Print, in exact form, the lines below from the one containing "substituting for In" through the one containing "layered hexagonal (held", and omit all others.

====== Provided records

[GGA-PBEsol] InAl7N8 [Cm, #8], neutral Al vacancy (site 1 of 5), 32-atom cell, from the pure elements (remark: doubtful): formation enthalpy = 9.0 eV
[MACE-MPA-0 (machine-learned potential)] Mg4YPt2 [P42/mnm, #136], neutral Pt vacancy, 28-atom cell, from the pure elements: formation enthalpy = 2.6 eV
[r2SCAN+D3(BJ)-ATM] Ti2Cu3Al [P63/mmc, #194], neutral Al-on-Ti antisite defect, 36-atom cell, from the pure elements: formation enthalpy = 0.1 eV
[r²SCAN] SrTiVO5 [C2/c, #15], neutral Ti-on-vanadium antisite defect, 32-atom cell, from the pure elements: formation enthalpy = -2.1 eV
[r2SCAN+SOC] Ba2Au3InGa4 [P-4m2, #115], neutral Ba vacancy, 30-atom cell, from the pure elements (remark: doubtful: it includes the strain energy of another functional's geometry): formation enthalpy = 3.6 eV
[optB88-vdW] Ca2SnS4 [Ama2, #40], neutral Sn vacancy, 28-atom cell, from the pure elements (remark: doubtful: it includes the strain energy of another functional's geometry): formation enthalpy = 3.4 eV
[HSE] Heusler ZrAu2In [Fm-3m], neutral In vacancy, 32-atom cell, from the pure elements (remark: doubtful: it includes the strain energy of another functional's geometry): formation enthalpy = 1.1 eV
[DFT-LDA] ZrCu9Zn2 [C2/m, #12], neutral Zr-on-Zn antisite defect, 36-atom cell, from the pure elements (remark: doubtful: it includes the strain energy of another functional's geometry): formation enthalpy = -1.4 eV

hybrid DFT (HSE06) predicts that a neutral C vacancy (site 1 of 4) in SnSi5C4Ge2 in Pmm2 (48-atom cell) has an average DOS within approximately ±0.4 eV of the Fermi level of 0.064 states/eV per atom.
DD-PBE0 gives Ba3V2O8 (barium orthovanadate) in R-3m a theoretical maximum gap around the Fermi energy of 6.133 eV and a theoretical E_gap (HOMO-LUMO) of 6.133 eV. In the lab, Ba3V2O8 (R-3m) shows a band gap of 3.57 eV (powder, UV-vis diffuse reflectance).
MS-B86bl predicts that CaYZn10 in Pmmm has an average DOS within approximately ±0.4 eV of the Fermi level of 0.309 states/eV per atom.
MACE-MPA-0 (machine-learned potential) gives Ag4ZnIn2 in C2/m a formation energy from the elements of 0.01 eV per atom.
hybrid DFT (HSE06) gives Rb2KAs in P63/mmc a volume of 41.2 Å3/atom.
DFT (r2SCAN) predicts that S substituting for O (site 2 of 4) in ScCu4In3O8 in P2/m (1 in every 16 substituted) has a ΔE_sub of 2.77 eV.
DFT (r2SCAN) gives MgIn9Ga2 in P4/mmm an average DOS within approximately ±0.4 eV of the Fermi level of 0.390 states/eV per atom.
DFT (r2SCAN) gives a neutral In-on-As antisite (site 3 of 3) in In6P2As3Sb in C2 (36-atom cell, μ_i = μ_i(pure element)) a formation energy E_f of 2.16 eV.
MACE-MPA-0 (machine-learned potential) gives Cu substituting for Ta in 1T-TaS2 in P-3m1 (1 in 9) (remark: doubtful: it includes the strain energy of another functional's geometry) a ΔE_sub of 2.93 eV.
r2SCAN+rVV10 predicts that Ca substituting for Bi in skippenite (Bi2Se2Te) in R-3m (1 in every 14 substituted) has a length of lattice vector a of 4.230 Å, a unit-cell parameter c of 29.76 Å, an average of the 6 shortest interatomic distances from the doping site of 3.071 Å and a ΔV/V (per-atom volumes) of -0.481 %.
DFT (r2SCAN) predicts that PdCu2Se4 in Imma has a length of lattice vector a of 7.114 Å, a unit-cell parameter b of 7.323 Å and a unit-cell parameter c of 10.64 Å.
HSE12s gives Co4PtNi in P6/mmm a theoretical electronic band gap of 0.00 eV.
hybrid DFT (HSE06) predicts that W substituting for Mo (site 1 of 2) in ZnMo2O7 in P21 (25% W doping) has a theoretical maximum gap around the Fermi energy of 5.469 eV and a theoretical E_gap (HOMO-LUMO) of 5.469 eV.
N12-SX gives a (10-10) slab of hexagonal beryllium nitride (7.4 Å thick layer) a theoretical lowest direct bandgap of 4.063 eV. In experiments on Be3N2 (Ia-3), the band gap is 3.8 eV (film, ellipsometry).
r2SCAN-L predicts that NaTlS2 in C2/m has a volume of 22.1 Å3/atom.
DFT (r2SCAN) gives TaRu in P4/mmm a volume of 15.8 Å3/atom. In experiments on it, the volume is 15.37 Å³/atom (diffraction).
Computed values

compound	space group	case	method	remark	substitution energy E_sub [eV]
hexagonal tungsten silicide	-	Y-for-W substitution (Y_W), site fraction 1/9	AM05	doubtful: it includes the strain energy of another functional's geometry	1.26
Y₄Zn₃Al	Pmmm	Zr-for-Y substitution (Zr_Y) (next to 2 Al and 6 Zn), site fraction 1/16	r2SCAN	-	0.46
MgCdZn₂S₄	I-42m	Cl-for-S substitution (Cl_S), site fraction 1/20	r2SCAN	-	1.45
Sr₃Cu₄Al₂	C2/m	Y-for-Sr substitution (Y_Sr) (15-fold site), site fraction 1/9	PET-OMAD-S (machine-learned potential)	-	-0.32
cubic strontium titanium oxide	-	Ir-for-Sr substitution (Ir_Sr), site fraction 1/8	PBEsol	doubtful: the cell's symmetry or starting geometry may have kept it from a lower structure	11.85
Ca₂Ga₂O₅	Ima2	Se-for-O substitution (Se_O) (6-fold site), site fraction 1/20	r2SCAN	-	5.18
Ca2In8Sn	Cmmm	Pb substituting for In (site 3 of 3), 1 in 24	PBEsol	-	0.09
SrLa₂InN	P2/m	Al-for-In substitution (Al_In), site fraction 1/6	PBEsol	-	0.75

Simulation summary

compound, space group, system, functional, remark, result, experiment
fluorinated monoclinic HfO2(-111) surface (18.3 F/nm²), -, "surface O atom (bonded to 3 Hf; 3.2 Å below the adsorbate-free surface's top heavy atom) beside reacted InMe3 (split into C2H6In (on F) and CH3 (on Hf)), coverage = 0.76/nm2", HSE06 ΔSCF on r²SCAN+rVV10 geometries, "its lab check passed, but had no case like this; the surface is metastable, as it has a lower form; other products may be lower", oxygen 1s ionisation energy referred to the adsorbate-free surface's vacuum level after calibration against a single measured line 537.65 eV; O 1s core-level shift with respect to the substrate line -0.30 eV, -
Ni6MgSi6, "P6/mmm, #191", r²SCAN geometry, HSE06 + Boltzmann transport with a constant mean free path, the same calculation in r2SCAN missed its lab check; a component's sign depends on the scattering that is assumed; so anisotropic that a polycrystal's value can lie far from the mean, "295 K ordinary Hall coeff. (low field, B along a, − for electrons, + for holes) -1.74 ×10⁻¹⁰ m³/C; ordinary weak-field Hall coefficient at 295 K with the field along the c axis (negative for electron-like carriers) -5.47 ×10⁻¹⁰ m³/C; 295 K ordinary Hall coeff. (low field, avg. over directions, − for electrons, + for holes) -2.98 ×10⁻¹⁰ m³/C", -
layered hexagonal (held flat) Al0.67Sc0.33N with B on 8.33% of the cation sites, -, "clamped to the wurtzite phase's (0001) plane at +3% biaxial strain, one quasi-random Al28Sc16B4N48 cell", LDA, not checked against measurements, lattice parameter a 3.326 angstrom; c-axis lattice parameter 4.362 angstrom, -
amorphous 1:4:1 indium-gallium-zinc oxide, -, "In atom (bonded to 5 O; 2.66 Å from the defect) at interstitial H (charge +1; as a hydroxyl; nearest metals Ga at 2.4 Å, Ga at 2.5 Å, Ga at 2.6 Å, Ga at 2.6 Å and In at 2.7 Å)", r2SCAN, "such values missed their lab check, which had only other elements; a learned potential made the glass", QCC C_Q for In-115 -227 MHz; electric field gradient asymmetry parameter 0.36, -
"Si dangling bond (backed by one Ge, one O and one Si) with As in place of the Si near the interface of HfO2/SiO2 on Si0.75Ge0.25(001) strained to Si", -, "0.6 Å inside Si0.75Ge0.25 from interface 1, the top Si0.75Ge0.25 (001) surface capped by SiO2", r2SCAN, one site in one model; not checked against measurements, passivation reaction energy (negative if exothermic) exchanging atoms with grey As and Si (Fermi level at mid-gap of Si0.75Ge0.25) 0.03 eV, -
isolated Si adatom on C40-phase TaSi2(11-20) with mixed Si/Ta termination, -, "most stable termination, unreconstructed", r2SCAN, not checked against measurements; this ideal face wouldn't be stable in equilibrium, effective formation energy with chemical potentials set by the stoichiometric bulk crystal at 300 °C -0.48 eV, -
gas-phase reaction Hacac → CH3C(OH)CHCO + CH3, -, Hacac: acetylacetone (enol), r²SCAN+rVV10//PBE0-D3(BJ), -, reaction enthalpy at 298 K 350.2 kJ/mol, -
"clean NiSi(010) (Pnma setting, b the shortest axis)", -, "surface Ni atom (bonded to H and 4 Si, and to Si of the adsorbate; 0.1 Å above the adsorbate-free surface's top heavy atom) beside reacted SiH2 (split into SiH (on Ni and Si) and H (on Ni)), coverage = 0.89/nm2", r²SCAN on r²SCAN+rVV10 geometries, "the thin slab distorts; the surface is metastable, as it has a lower form; other products may be lower", Bader charge on Ni in the ground state -0.46 e; atoms-in-molecules (AIM) charge on Ni with the core vacancy present and its charge counted -0.08 e, -
conversion of Ir(CH2CHCH2)3(g) + 9 NH3(g) into elemental Ir(s) + 9 HCN(g) + 33/2 H2(g), -, -, ωB97M(2) with measured sublimation enthalpies, the same calculation in ωB97M-V missed its lab check, reaction enthalpy at 298 K 15.23 eV, -
gallium(III) arsenide, "F-43m, #216", "intrinsic stacking fault (ISF) on (111), short repeat cell", HSE06 on r²SCAN geometries, the same calculation in r2SCAN missed its lab check on alloys, fault energy per unit area 43.8 mJ/m², -
zinc-blende silicon carbide, -, "Ni_Si defect, charge state +2, free-carrier scattering neglected", HSE06 (partly with r²SCAN force constants) + T-matrix and Boltzmann transport, "the same calculation in r2SCAN missed its lab check on dopants that give free carriers; the defect's scattering is probably a little low; may not be converged in the phonon mesh; from a small supercell, whose images affect the defect strongly", "κph (T = 300 K, n_def = 1 × 10¹⁷ cm⁻³) 539 W/m-K; lattice thermal conductivity at 300 K for a defect concentration of 1 × 10¹⁸ cm⁻³ 525 W/m-K; lattice thermal conductivity at 300 K for a defect concentration of 1 × 10¹⁹ cm⁻³ 441 W/m-K; phonon thermal conductivity at 300 K and a defect density of 1 × 10²⁰ cm⁻³ 254 W/m-K; lattice part of the thermal conductivity at 300 K with 1 × 10²¹ defects per cm³ 108 W/m-K", -
SiCl2N(CH3)2(a) → SiClN(CH3)2(a) + Cl(a) on the (110) face of CsCl-prototype RuSi terminated by both Ru and Si, -, -, rev-vdW-DF2, this method missed its lab check, energy barrier for the surface reaction from the adsorbed initial state 0.54 eV, -
RhCl(CO)2 + SiH2Cl2 → RhH(CO)2 + SiHCl3 (gas-phase ligand exchange), -, -, ωB97X-D3(BJ), -, "bond length r(Rh–Cl) (reactant 1, reacting bond) 2.24 angstrom; Mayer bond order of the reacting Rh-Cl bond in the first reactant 0.84; first reactant's Hirshfeld charge on rhodium 0.27 e; second reactant's reacting Si–H bond length 1.47 angstrom; Mayer bond index for the Si-H bond that reacts in the second reactant 0.94; q_Hirshfeld(Si) in reactant 2 0.35 e", -
TaHI4(a) + H(a) → TaI4(a) + H2(a) on Al3Ta(110) (Al-terminated), -, -, optB88-vdW//rev-vdW-DF2, this method puts whole depositions too far uphill, ΔE_rxn (species adsorbed separately) 0.01 eV, -
CH3O* → HCHO* + H* on Al/Rh-terminated RhAl(110), -, -, RPBE//rev-vdW-DF2, -, energy barrier for the surface reaction from the adsorbed initial state 1.09 eV, -
gaseous WO2(NEtMe)2, -, name: bis(ethylmethylamido)dioxotungsten, ωB97M-V without VV10//ωB97X-D3(BJ), -, dipole moment 5.05 D, -
W(110) with adsorbed CH3CH2CH2C, -, -, RPBE//rev-vdW-DF2, the same calculation in rev-vdW-DF2 missed its lab check, "formation energy (reference species: CH4(g), H2(g)) 2.76 eV", -
octafluorocyclobutane adsorbed on bare monoclinic ZrO2(-111), -, "coverage 0.75 per nm², intact", r²SCAN+rVV10, -, "adsorption-induced deformation energy of the surface 0.02 eV; distortion energy of the adsorbate, E_dist,ads 0.03 eV; interaction energy (E_int) of the distorted fragments, adsorbate and surface -0.71 eV; non-local van der Waals contribution to the adsorption energy -0.37 eV", -
low-density a-InGaZnO4 model with ρ = 5.24 g·cm⁻³, -, "Zn atom (bonded to 4 O; 2.44 Å from the defect) at interstitial H (charge -1; as a hydroxyl; nearest metals Zn at 2.4 Å, In at 2.6 Å, In at 3.0 Å, Ga at 3.2 Å and Ga at 3.2 Å)", r2SCAN, "not checked against measurements; a learned potential made the glass; metals trap two of the electrons, and in HSE06 such forms are almost never as stable as charge +1; includes a lasting rearrangement of the glass; without the cell's charged background, about 0.2 eV higher per unit of positive charge; with the core hole its sign may differ", "Zn 1s binding energy shift in the initial-state approximation, relative to the Zn mean in the pristine film 0.18 eV; initial-state Zn 1s core-level binding energy shift relative to the same atom in the defect-free structure 0.07 eV", -
SnPdLu, "P-62m, #189", -, r2SCAN, -, lattice parameter a 7.511 angstrom; c-axis lattice parameter 3.830 angstrom, "a = 7.513, c = 3.783 Å (Fe2P type)"
"SiO2(101) (α-cristobalite, 4.9 single silanols/nm²)", -, "reaction O-SiH2(NEt2)* + OH → O-SiH(NEt2)* + H2O (hydrogen abstraction by a radical; following O-H* + SiH2(NEt2)2 → O-SiH2(NEt2)* + HNEt2; the grafted Si is bonded to one O of the surface), in-plane supercell area of 1.63 nm²", HSE06-D3(BJ)//r²SCAN+rVV10, -, "computed E_gap (thin slab, incl. surface states, before reaction) 6.03 eV; E_HOMO (slab, vs. vacuum, before reaction) -6.90 eV; slab LUMO energy relative to vacuum before the reaction step -0.88 eV; computed energy gap of the reacted thin slab including surface states once any gaseous product has left 2.90 eV; ε_HOMO of the product slab relative to the vacuum level after removal of any volatile product -5.31 eV; lowest unoccupied orbital energy of the slab on the vacuum scale after the step, once any gaseous product has left -2.41 eV", -
CrB-type strontium monogermanide, -, "structure optimized with r2SCAN, axes chosen so that b > a > c", HSE06, -, mean Fermi velocity vF 6.32 ×10⁵ m/s, -
gas-phase dissociation Te(NH2)(NEtMe)⁺ → Te(NEtMe) + NH2⁺, -, -, ωB97M-V//ωB97X-D3(BJ), not checked against measurements; the ion is at best metastable, E_diss at 0 K 6.18 eV, -
neutral Cs atom interacting with a neutral La atom in vacuum, -, "lowest-lying state found, measured from the free-atom dissociation limit", scalar-relativistic Hartree-Fock, not checked against measurements, pair interaction energy at an interatomic distance of 1.4 Å 99.16 eV; pair interaction energy at an interatomic distance of 1.5 Å 72.66 eV; pair interaction energy at an interatomic distance of 1.6 Å 53.35 eV; pair interaction energy at an interatomic distance of 1.8 Å 28.87 eV; pair interaction energy at an interatomic distance of 2 Å 15.91 eV; pair interaction energy at an interatomic distance of 2.2 Å 8.759 eV, -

============

Result of this exercise:
Ca2In8Sn	Cmmm	Pb substituting for In (site 3 of 3), 1 in 24	PBEsol	-	0.09
SrLa₂InN	P2/m	Al-for-In substitution (Al_In), site fraction 1/6	PBEsol	-	0.75

Simulation summary

compound, space group, system, functional, remark, result, experiment
fluorinated monoclinic HfO2(-111) surface (18.3 F/nm²), -, "surface O atom (bonded to 3 Hf; 3.2 Å below the adsorbate-free surface's top heavy atom) beside reacted InMe3 (split into C2H6In (on F) and CH3 (on Hf)), coverage = 0.76/nm2", HSE06 ΔSCF on r²SCAN+rVV10 geometries, "its lab check passed, but had no case like this; the surface is metastable, as it has a lower form; other products may be lower", oxygen 1s ionisation energy referred to the adsorbate-free surface's vacuum level after calibration against a single measured line 537.65 eV; O 1s core-level shift with respect to the substrate line -0.30 eV, -
Ni6MgSi6, "P6/mmm, #191", r²SCAN geometry, HSE06 + Boltzmann transport with a constant mean free path, the same calculation in r2SCAN missed its lab check; a component's sign depends on the scattering that is assumed; so anisotropic that a polycrystal's value can lie far from the mean, "295 K ordinary Hall coeff. (low field, B along a, − for electrons, + for holes) -1.74 ×10⁻¹⁰ m³/C; ordinary weak-field Hall coefficient at 295 K with the field along the c axis (negative for electron-like carriers) -5.47 ×10⁻¹⁰ m³/C; 295 K ordinary Hall coeff. (low field, avg. over directions, − for electrons, + for holes) -2.98 ×10⁻¹⁰ m³/C", -
layered hexagonal (held flat) Al0.67Sc0.33N with B on 8.33% of the cation sites, -, "clamped to the wurtzite phase's (0001) plane at +3% biaxial strain, one quasi-random Al28Sc16B4N48 cell", LDA, not checked against measurements, lattice parameter a 3.326 angstrom; c-axis lattice parameter 4.362 angstrom, -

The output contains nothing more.